Problems to solve »
a – According to the triangle proof below, what is the sum of the angles in a triangle?
b – In the triangle proof, why can sin(90° − A/2) be replaced by cos(A/2), and why can B/2 + C/2 be written as 90° − A/2?

Excerpted text »
☆ ☆ ☆
If $A, B$ and $C$ are interior angles of a triangle $ABC$, then show that: $sin\ (\frac{B+C}{2}) = cos\ \frac{A}{2}$

AcademicMathematicsNCERTClass 10

Given:

\( A, B, C \), are the interior angles of a triangle \( A B C \).

To do:

We have to show that \( \sin \left(\frac{B+C}{2}\right)=\cos \frac{A}{2} \).

Solution:  

We know that,

$sin\ (90^{\circ}- \theta) = cos\ \theta$

Sum of the angles in a triangle is $180^{\circ}$.

This implies,

$\angle A+\angle B+\angle C=180^{\circ}$

$\Rightarrow \frac{\angle A+\angle B+\angle C}{2}=\frac{180^{\circ}}{2}$

$\Rightarrow \frac{\angle A}{2}+ \frac{\angle B}{2}+ \frac{\angle C}{2}=90^{\circ}$

Therefore,

$\sin \left(\frac{B+C}{2}\right)=\sin (\frac{B}{2}+\frac{C}{2})$

$=\sin (90^{\circ}-\frac{A}{2})$

$=\cos \frac{A}{2}$

Hence proved.
☆ ☆ ☆
Given information »
Relaxed structures: amorphous SiO2/HfO2 with an oxide layer of 75% Nd and 25% Ac

Each slab has the added oxide between SiO2 below and HfO2 above. Learned potentials melted, quenched and relaxed it. DFT then relaxed only its middle, for up to 12 steps.

A slab (Ac2Hf24Nd6O108Si24), relaxed in r2SCAN:
164
Lattice="10.5 0 0 0 10.5 0 0 0 30" pbc="T T F"
O 5.676 0.878 5.324
O 5.989 3.707 5.456
O 4.788 8.552 5.54
O 7.83 5.786 5.732
O 5.156 6.067 6.087
Si 5.198 10.013 6.143
Si 5.959 2.256 6.206
Si 6.423 5.077 6.232
O -0.001 6.681 6.179
O 2.629 6.923 6.219
Si 4.192 7.309 6.446
O 2.158 2.069 6.601
O 1.403 4.589 6.596
Si 8.938 6.659 6.587
O 8.448 8.192 6.58
O 8.978 0.225 6.814
O 7.445 2.252 6.83
O 3.774 10.405 6.812
Si 1.363 6.176 6.919
O 10.113 2.678 7.122
O 6.44 9.789 7.164
O 4.737 2.256 7.306
Si 1.163 3.161 7.282
Si 3.377 1.341 7.396
Si 8.837 1.728 7.427
Si 8.029 9.513 7.372
O 6.666 4.734 7.826
O 4.245 7.67 8.044
O 8.926 6.031 8.097
O 1.363 6.406 8.547
O 6.693 7.176 8.667
O 1.645 3.34 8.838
Si 7.486 5.762 8.781
O 2.813 1.052 8.894
O 8.643 1.626 9.034
O 8.263 9.516 8.983
Si 5.213 7.354 9.284
O 4.686 5.803 9.705
Si 2.454 2.361 9.847
Si 8.534 0.289 9.988
Si 0.901 5.988 10.043
O 3.801 3.281 10.346
O 10.194 4.924 10.291
O 7.627 5.143 10.274
O 5.238 8.405 10.447
Si 3.74 4.945 10.684
O 2.187 5.269 10.692
O 9.899 0.223 10.815
O 0.645 7.404 10.772
O 7.271 0.467 10.969
O 1.539 1.883 11.054
Nd 6.24 2.536 11.347
Si 8.896 4.667 11.254
O 1.71 9.825 11.422
Si 0.724 0.596 11.682
O 8.437 3.238 11.843
Si 1.513 8.275 11.834
O 3.009 7.66 11.986
O 4.261 5.238 12.187
Nd 5.674 9.569 12.282
O 5.135 1.173 12.492
O 9.147 5.645 12.537
Si 3.704 6.577 13.02
O 0.393 0.93 13.193
O 0.707 8.261 13.214
O 5.007 7.446 13.553
O 6.959 5.362 14.036
Si 8.572 5.497 14.044
O 2.662 6.143 14.123
O 6.799 9.111 14.287
Ac 9.413 1.922 14.747
O 8.641 6.982 14.761
O 9.391 4.467 14.994
Hf 6.428 7.086 14.956
Hf 10.412 8.14 14.979
O 9.193 9.726 15.157
O 6.054 2.95 15.507
Si 7.631 9.62 15.596
O 7.407 0.705 15.922
O 4.843 0.633 16.133
Nd 2.697 0.162 16.154
O 5.29 6.101 16.185
O 1.134 9.036 16.183
O 0.288 6.656 16.329
O 0.745 1.509 16.369
Si 6.075 1.58 16.378
Ac 2.777 6.179 16.446
O 7.258 8.489 16.701
O 3.685 8.496 16.897
Hf 5.648 4.291 16.97
Hf 9.627 5.234 17.121
O 7.663 4.825 17.195
O 0.822 3.946 17.326
O 3.726 4.13 17.416
O 9.153 2.572 17.462
Si 0.265 2.418 17.633
O 6.3 2.236 17.883
O 2.904 0.146 18.383
O 9.171 6.981 18.435
Nd 0.542 8.423 18.397
Hf 4.232 8.962 18.678
O 9.161 9.782 18.746
O 6.006 9.967 18.737
O 1.934 6.159 18.772
Hf 7.828 3.542 18.965
Hf 7.487 8.579 18.985
O 0.759 1.904 19.112
O 5.95 4.428 19.064
O 9.527 4.56 19.081
O 5.483 7.396 19.11
Nd 2.391 3.871 19.322
O 2.552 8.479 19.751
Nd 5.728 1.205 20.23
O 8.022 1.998 20.169
Hf 2.44 0.521 20.319
O 3.562 2.16 20.283
Hf 9.273 0.479 20.379
Hf 5.902 5.915 20.406
Hf 9.373 6.079 20.421
O 7.602 7.219 20.483
O 0.245 7.532 20.612
Hf 2.075 6.745 20.659
O 3.937 5.354 20.797
O 7.645 4.715 20.884
O 7.671 9.913 20.859
O 4.149 10.067 20.863
O 0.607 10.27 20.887
O 0.765 4.981 20.951
O 2.353 0.779 22.558
O 5.852 0.782 22.559
O 9.345 0.783 22.559
O 2.354 6.029 22.557
O 5.851 6.032 22.557
O 9.345 6.032 22.558
O 2.357 3.503 22.749
O 5.857 3.505 22.755
O 9.357 3.507 22.755
O 2.358 8.753 22.751
O 5.858 8.756 22.755
O 9.356 8.757 22.755
Hf 0.607 4.619 23.041
Hf 4.107 4.62 23.042
Hf 7.606 4.622 23.044
Hf 0.608 9.869 23.042
Hf 4.108 9.87 23.043
Hf 7.606 9.873 23.046
Hf 2.357 2.034 24.142
Hf 5.857 2.035 24.145
Hf 9.356 2.037 24.144
Hf 2.357 7.283 24.14
Hf 5.857 7.283 24.143
Hf 9.356 7.286 24.143
O 0.604 0.74 24.512
O 4.107 0.74 24.514
O 7.602 0.743 24.519
O 0.604 5.99 24.51
O 4.107 5.989 24.513
O 7.602 5.992 24.517
O 0.61 3.181 24.568
O 4.105 3.182 24.569
O 7.608 3.185 24.57
O 0.609 8.431 24.567
O 4.106 8.431 24.569
O 7.608 8.434 24.571

A slab (Ac2Hf24Nd6O108Si24), relaxed in r2SCAN:
164
Lattice="10.5 0 0 0 10.5 0 0 0 29" pbc="T T F"
O 8.543 4.627 5.039
O 1.223 1.496 5.071
O 0.797 4.043 5.063
O 10.306 6.548 5.061
O 5.775 4.204 5.3
O 3.434 2.932 5.355
O 0.224 9.252 5.399
Si 10.056 5 5.544
Si 1.808 2.898 5.679
Si 1.114 0.074 5.852
Si 7.151 4.893 5.863
O 6.842 6.506 5.895
O 2.092 7.518 5.891
Si 0.482 7.724 5.943
O 2.669 10.062 5.905
O 4.549 8.046 6.201
Si 4.738 3.371 6.257
Si 3.081 8.616 6.539
Si 5.918 7.465 6.832
O 5.706 2.26 7.028
O 0.391 0.531 7.22
O 10.038 4.964 7.175
O 1.788 3.089 7.317
O 7.397 4.171 7.31
O 6.677 8.809 7.314
O 8.363 1.619 7.405
O 4.088 4.281 7.454
O 0.072 7.45 7.519
Si 7.131 2.637 7.795
Si 9.507 0.617 8.027
O 5.611 6.534 8.125
O 2.691 8.867 8.104
O 8.942 9.605 8.132
Si 2.647 4.184 8.189
O 1.87 5.605 8.179
Si 0.286 5.98 8.2
Si 7.537 9.067 8.66
O 6.902 2.652 9.376
O 7.369 7.712 9.542
O 9.921 0.966 9.573
Si 3.145 8.796 9.617
O 2.75 3.641 9.702
Si 5.829 7.099 9.66
O 7 10.215 9.686
O 0.01 6.261 9.801
O 4.7 8.377 9.81
O 2.903 10.287 10.173
O 10.372 8.924 10.421
O 2.225 7.745 10.468
Si 0.607 7.52 10.782
Si 6.436 2.773 10.909
Si 10.097 10.473 10.863
O 5.564 6.31 10.984
O 4.993 3.463 11.076
Si 3.389 3.368 11.169
Si 7.123 10.395 11.306
Si 2.496 0.375 11.626
O 6.375 1.31 11.604
O 7.591 3.643 11.65
O 8.72 0.038 11.721
O 0.866 0.457 11.749
O 3.059 1.879 11.737
O 2.686 4.333 12.239
O 0.453 7.015 12.272
O 6.507 9.284 12.267
Nd 0.339 4.776 12.447
Nd 4.672 7.889 12.505
O 3.2 9.972 12.748
Si 8.01 3.697 13.214
O 9.451 2.999 13.395
O 8.245 5.298 13.459
O 3.826 6.551 14.121
O 6.892 3.023 14.151
O 9.026 7.68 14.344
O 0.943 4.885 14.49
Si 8.14 6.359 14.737
O 4.996 8.969 14.656
Nd 3.7 0.339 14.848
Ac 3.236 4.288 14.782
Ac 7.418 9.472 14.766
O 6.683 6.899 15.068
O 2.07 1.918 15.222
Nd 0.596 7.151 15.441
O 2.32 8.882 15.493
Nd 10.291 2.364 15.61
O 5.902 1.292 15.733
Si 6.643 2.791 15.772
Hf 3.926 7.656 15.804
O 9.104 0.314 15.857
O 9.072 5.682 15.906
O 5.587 3.99 16.138
O 2.523 6.092 16.361
O 7.988 3.165 16.64
O 4.175 9.229 17.297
☆ ☆ ☆
Numbered answers »
a – 180°

b – The first replacement uses the identity sin(90° − θ) = cos θ. The second holds because the angles A, B and C add up to 180°, so halving both sides gives A/2 + B/2 + C/2 = 90°.